Today marks the release of Amy L. Clark’s collection of short stories, twenty in all; the book can be ordered directly through QFP and is also available at Amazon and Barnes & Noble. Ebook formats are also downloadable, though we feel the cover image especially sings on the paperback–something Amy is kind enough to talk about:
It is not an accident that the photograph featured on the cover of Adulterous Generation was taken in the parking lot of a 7-Eleven. And not just any 7-Eleven. The 7-Eleven. The 7-Eleven because it was the only 7-Eleven I knew of growing up. I grew up in a series of very small towns. By the time I was in high school, I spent a great deal of time in the parking lot of the 7-Eleven. I was there uncounted afternoons eating twenty-five cent Zebra Cakes and leaning against crappy cars. I was there on the way to the prom with my hair in ringlets done up by my best friend’s mom. I was there the night a giant luna moth flew in through the open door and so terrified the cashier that he hid in the back while a few of my more adventurous friends, those who were less cowed by the law or moral ambiguity, loaded candy bars and packs of Marlboro reds into their pockets and fled. I was at work in the Dunkin Donuts next door when I called the cops to report that an old dude dressed in a Civil War uniform (Union) was parading around the 7-Eleven parking lot with a real rifle over his shoulder. I was there the day this photograph was taken. I took it with my stepfather’s old Nikkormat 35 millimeter. Later, at the local art college where I was a student in the Saturday program for misfit high school students, I developed the film and printed the photograph on 8 x 10 matte paper.
The picture is of my best friend and her then-boyfriend. It was the summer of 1996, and we were sixteen, and he was probably eighteen. Somewhere just out of frame there would have been the car we were riding around in that day–his Duster or her father’s one-ton flatbed. Somewhere just out of frame would have been a bottle of Mountain Dew and a couple packs of Camel Lights.

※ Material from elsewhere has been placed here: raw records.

Q: What does ML-r2SCAN on a learned potential's paths give for Hg migration by the interstitial mechanism in HgBe3S4 (space group R3m) (charge: 2, path: the easiest)?
A: The migration barrier is 0.35 eV.

Task: estimate the ML-r2SCAN on a learned potential's paths result for vacancy-mediated Mg self-diffusion in Mg3Ir (space group Pm-3n) (path: the easiest).
Answer: migration barrier 0.46 eV

Q: What does ML-r2SCAN on a learned potential's paths give for Sr migration by the interstitial mechanism in SrO (space group Fm-3m) (charge: 2, path: the easiest)?
A: The migration barrier is 0.58 eV.

Q: What does ML-r2SCAN on a learned potential's paths give for Ag diffusing interstitially in Ag14InAl (space group Amm2) (path: the easiest)?
A: The migration barrier is 0.08 eV.

Task: estimate the ML-r2SCAN on a learned potential's paths result for Cd diffusing interstitially in CdAl2As2Te (space group Cmc2_1) (ion charge: 2, path: the easiest).
Answer: migration barrier 0.33 eV

Q: What does ML-HSE06 on a learned potential's paths give for Sr migration by the interstitial mechanism in SrNb2O6 (space group Pbam) (charge: 2, path: the easiest)?
A: The migration barrier is 2.94 eV.

Task: estimate the ML-HSE06 on a learned potential's paths result for Cd diffusing interstitially in Cd8S7Se (space group F-43m) (ion charge: 2, path: the easiest).
Answer: migration barrier 0.65 eV

Q: What does ML-r2SCAN on a learned potential's paths give for O migration by the vacancy mechanism in GaTaO4 (space group Pbcn) (charge: -2, path: the easiest)?
A: The migration barrier is 1.35 eV.

Q: What does ML-HSE06 on a learned potential's paths give for vacancy-mediated vanadium self-diffusion in Ti2V3Ge4O15 (space group C2/c) (ion charge: 3, path: the easiest)?
A: The migration barrier is 2.09 eV.

Task: estimate the ML-HSE06 on a learned potential's paths result for vacancy-mediated La self-diffusion in La11P3H2O25 (space group I4/mmm) (ion charge: 3, path: the easiest).
Answer: migration barrier 2.06 eV

Q: What does ML-r2SCAN on a learned potential's paths give for vacancy-mediated S self-diffusion in Sm16AsS15 (space group Pmmm) (path: the easiest)?
A: The migration barrier is 2.40 eV.

Q: What does ML-r2SCAN on a learned potential's paths give for vacancy-mediated Ag self-diffusion in LaCoAg (space group Cmce) (path: the easiest)?
A: The migration barrier is 0.54 eV.

Q: What does ML-r2SCAN on a learned potential's paths give for Sb migration by the vacancy mechanism in Cs3SbO3 (space group P213) (charge: 2, path: the easiest)?
A: The migration barrier is 1.12 eV.

Task: estimate the ML-r2SCAN on a learned potential's paths result for vacancy-mediated Li self-diffusion in Li8TaNb7O24 (space group R3) (ion charge: 1, path: the easiest).
Answer: migration barrier 1.29 eV

Task: estimate the ML-HSE06 on a learned potential's paths result for vacancy-mediated B self-diffusion in CaSnB2S6 (space group R-3) (ion charge: 2, path: the easiest).
Answer: migration barrier 1.18 eV

Task: estimate the ML-r2SCAN on a learned potential's paths result for vacancy-mediated Ba self-diffusion in K2Ba3Cr3W2O19 (space group Cc) (ion charge: 2, path: the easiest).
Answer: migration barrier 1.55 eV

My best friend then is still one of my best friends now. We’ve known each other for twenty-three years and have helped each other grow up. Her then-boyfriend, on the other hand, has disappeared from the picture for me, and for her. No idea what happened to him. That 7-Eleven is no longer a 7-Eleven either. That’s a bit like how I think of these stories–full of things many of us have experienced and some of us, and some of the characters, will grow out of. Others will simply lose the plot, or the plot will lose them. The bulk of these stories take place in locations similar to this parking lot, in or around that time period, which from here seems like a very long time ago. And thank god.